─── Excerpted passage ───

Return to Team members

Homepage – Alix LHERITIER

Alix LHERITIER

Inria Sophia Antipolis – Méditerranée
2004, route des Lucioles – BP93
06902 Sophia Antipolis

E-mail: Alix.Lheritier@inria.fr
Telephone: +33.4.92.38.79.73

Thesis

Subject: Nonparametric methods for learning and detecting multivariate statistical dissimilarity.

Abstract

In this thesis, we study problems related to learning and detecting multivariate statistical dissimilarity, which are of paramount importance for many statistical learning methods nowadays used in an increasingly number of fields.  This thesis makes three contributions related to these problems.

The first contribution introduces a notion of multivariate nonparametric \emph{effect size} shedding light on the nature of the dissimilarity detected between two datasets. Our two step method first decomposes a dissimilarity measure (Jensen-Shannon divergence) aiming at localizing the dissimilarity in the data embedding space, and then proceeds by aggregating points of high discrepancy and in spatial proximity into clusters.

The second contribution presents the first sequential nonparametric two-sample test. That is, instead of being given two sets of observations of fixed size, observations can be treated one at a time and, when strongly enough evidence has been found, the test can be stopped, yielding a more flexible procedure while keeping guaranteed type I error control. Additionally, under certain conditions, when the number of observations tends to infinity, the test has a vanishing probability of type II error.

The third contribution presents a semi-supervised sequential nonparametric two-sample test, this time based on random spatial partitioning.  The test also exhibits a vanishing type II error, under certain conditions on the partitions.  This test automatically detects multi-scale differences.  Processing a new observation has logarithmic time complexity w.r.t. the unlabeled training dataset size, and negligible memory footprint, which makes it suitable for streaming data.

───

▶ _Work to be completed_: According to the homepage text on the thesis about multivariate statistical dissimilarity, which dissimilarity measure does the two-step method of the first contribution decompose?

─── Data below ───

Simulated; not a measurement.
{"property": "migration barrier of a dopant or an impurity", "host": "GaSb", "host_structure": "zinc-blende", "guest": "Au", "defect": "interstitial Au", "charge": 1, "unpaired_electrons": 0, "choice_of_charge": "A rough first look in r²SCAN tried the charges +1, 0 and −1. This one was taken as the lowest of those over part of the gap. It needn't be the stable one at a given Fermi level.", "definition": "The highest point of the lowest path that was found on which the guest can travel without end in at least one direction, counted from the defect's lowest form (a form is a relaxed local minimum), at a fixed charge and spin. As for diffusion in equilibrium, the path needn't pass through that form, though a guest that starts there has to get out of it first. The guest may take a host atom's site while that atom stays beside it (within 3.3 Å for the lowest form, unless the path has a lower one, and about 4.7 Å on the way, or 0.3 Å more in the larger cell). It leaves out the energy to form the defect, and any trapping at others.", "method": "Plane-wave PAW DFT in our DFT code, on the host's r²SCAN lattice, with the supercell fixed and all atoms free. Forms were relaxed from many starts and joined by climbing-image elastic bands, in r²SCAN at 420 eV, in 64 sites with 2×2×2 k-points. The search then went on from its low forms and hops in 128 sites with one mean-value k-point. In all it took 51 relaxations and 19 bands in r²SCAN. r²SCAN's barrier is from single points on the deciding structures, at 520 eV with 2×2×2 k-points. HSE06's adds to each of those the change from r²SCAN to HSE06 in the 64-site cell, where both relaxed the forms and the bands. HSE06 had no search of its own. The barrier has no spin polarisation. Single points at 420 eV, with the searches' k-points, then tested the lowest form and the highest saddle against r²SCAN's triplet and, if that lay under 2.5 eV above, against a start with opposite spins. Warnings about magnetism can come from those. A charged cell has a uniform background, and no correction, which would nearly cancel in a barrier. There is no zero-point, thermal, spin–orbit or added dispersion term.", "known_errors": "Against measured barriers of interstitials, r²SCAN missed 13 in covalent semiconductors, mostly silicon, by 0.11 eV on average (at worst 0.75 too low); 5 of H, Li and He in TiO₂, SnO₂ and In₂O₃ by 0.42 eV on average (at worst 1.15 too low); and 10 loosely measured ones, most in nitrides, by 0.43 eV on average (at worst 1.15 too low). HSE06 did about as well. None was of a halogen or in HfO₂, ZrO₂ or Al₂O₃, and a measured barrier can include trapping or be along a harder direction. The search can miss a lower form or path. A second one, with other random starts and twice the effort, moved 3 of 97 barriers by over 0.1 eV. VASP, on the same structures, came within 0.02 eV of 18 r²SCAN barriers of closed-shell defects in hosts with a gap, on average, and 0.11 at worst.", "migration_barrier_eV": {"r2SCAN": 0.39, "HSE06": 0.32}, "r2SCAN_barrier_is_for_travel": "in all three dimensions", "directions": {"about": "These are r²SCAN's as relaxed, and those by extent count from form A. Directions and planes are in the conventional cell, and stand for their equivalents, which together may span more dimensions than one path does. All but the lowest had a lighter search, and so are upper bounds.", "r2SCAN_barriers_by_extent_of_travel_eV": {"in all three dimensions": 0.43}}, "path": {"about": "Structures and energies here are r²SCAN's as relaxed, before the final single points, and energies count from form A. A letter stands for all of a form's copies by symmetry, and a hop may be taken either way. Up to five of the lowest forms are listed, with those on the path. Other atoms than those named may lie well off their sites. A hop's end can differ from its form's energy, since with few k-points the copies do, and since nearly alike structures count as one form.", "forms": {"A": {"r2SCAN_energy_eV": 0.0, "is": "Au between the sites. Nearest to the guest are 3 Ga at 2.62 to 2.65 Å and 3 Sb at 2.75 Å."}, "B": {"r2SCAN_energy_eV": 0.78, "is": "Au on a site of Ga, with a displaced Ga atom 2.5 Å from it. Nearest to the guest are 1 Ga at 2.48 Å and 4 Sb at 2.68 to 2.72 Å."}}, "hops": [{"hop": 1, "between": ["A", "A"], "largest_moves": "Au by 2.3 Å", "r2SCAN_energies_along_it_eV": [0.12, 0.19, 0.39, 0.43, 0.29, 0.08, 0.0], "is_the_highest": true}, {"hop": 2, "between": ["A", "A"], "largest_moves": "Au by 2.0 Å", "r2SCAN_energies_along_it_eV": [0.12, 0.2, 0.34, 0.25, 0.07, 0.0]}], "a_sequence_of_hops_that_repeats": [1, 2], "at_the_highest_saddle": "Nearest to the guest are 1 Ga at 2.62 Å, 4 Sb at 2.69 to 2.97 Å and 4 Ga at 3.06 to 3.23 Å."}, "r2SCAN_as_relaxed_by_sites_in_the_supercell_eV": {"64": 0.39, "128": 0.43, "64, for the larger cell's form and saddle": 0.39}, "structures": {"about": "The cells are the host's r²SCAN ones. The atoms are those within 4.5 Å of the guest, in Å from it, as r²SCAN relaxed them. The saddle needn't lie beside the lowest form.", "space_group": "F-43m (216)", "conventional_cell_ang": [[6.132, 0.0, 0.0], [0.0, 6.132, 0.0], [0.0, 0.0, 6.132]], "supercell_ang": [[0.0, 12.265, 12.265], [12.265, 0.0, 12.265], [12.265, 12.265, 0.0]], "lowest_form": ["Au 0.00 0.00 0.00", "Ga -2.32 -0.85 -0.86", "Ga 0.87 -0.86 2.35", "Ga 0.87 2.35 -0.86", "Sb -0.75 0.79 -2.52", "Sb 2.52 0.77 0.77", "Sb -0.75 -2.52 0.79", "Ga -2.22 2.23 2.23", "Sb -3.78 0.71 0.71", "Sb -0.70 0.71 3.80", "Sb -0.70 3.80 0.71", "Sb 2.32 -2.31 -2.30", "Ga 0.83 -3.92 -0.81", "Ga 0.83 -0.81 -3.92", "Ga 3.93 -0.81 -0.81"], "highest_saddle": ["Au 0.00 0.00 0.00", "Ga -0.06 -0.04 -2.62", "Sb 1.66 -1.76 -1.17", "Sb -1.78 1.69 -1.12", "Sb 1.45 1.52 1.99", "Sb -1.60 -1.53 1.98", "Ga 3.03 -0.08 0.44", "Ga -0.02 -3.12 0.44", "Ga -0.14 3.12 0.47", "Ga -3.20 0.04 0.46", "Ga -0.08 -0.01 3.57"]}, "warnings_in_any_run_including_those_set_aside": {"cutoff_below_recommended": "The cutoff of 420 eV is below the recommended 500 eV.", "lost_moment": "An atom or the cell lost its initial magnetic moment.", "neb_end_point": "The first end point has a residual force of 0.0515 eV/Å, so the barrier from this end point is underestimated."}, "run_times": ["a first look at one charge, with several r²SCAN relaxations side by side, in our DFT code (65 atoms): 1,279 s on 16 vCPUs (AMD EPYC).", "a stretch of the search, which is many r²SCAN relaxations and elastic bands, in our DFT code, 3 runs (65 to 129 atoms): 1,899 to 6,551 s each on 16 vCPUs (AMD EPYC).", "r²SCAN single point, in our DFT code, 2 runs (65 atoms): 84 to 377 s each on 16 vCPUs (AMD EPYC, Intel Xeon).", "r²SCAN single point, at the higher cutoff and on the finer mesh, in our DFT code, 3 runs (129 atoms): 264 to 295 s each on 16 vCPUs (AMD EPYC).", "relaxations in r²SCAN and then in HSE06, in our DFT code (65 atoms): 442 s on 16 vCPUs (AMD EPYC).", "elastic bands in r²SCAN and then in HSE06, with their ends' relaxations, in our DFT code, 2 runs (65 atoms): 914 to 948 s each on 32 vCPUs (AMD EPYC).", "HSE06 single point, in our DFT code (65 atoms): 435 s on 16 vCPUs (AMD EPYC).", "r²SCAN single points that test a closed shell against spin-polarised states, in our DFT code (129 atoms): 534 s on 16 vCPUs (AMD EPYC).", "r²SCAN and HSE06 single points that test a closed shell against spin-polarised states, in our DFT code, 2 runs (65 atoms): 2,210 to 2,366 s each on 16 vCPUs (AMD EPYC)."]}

───

▶ _Written answer_: Jensen-Shannon divergence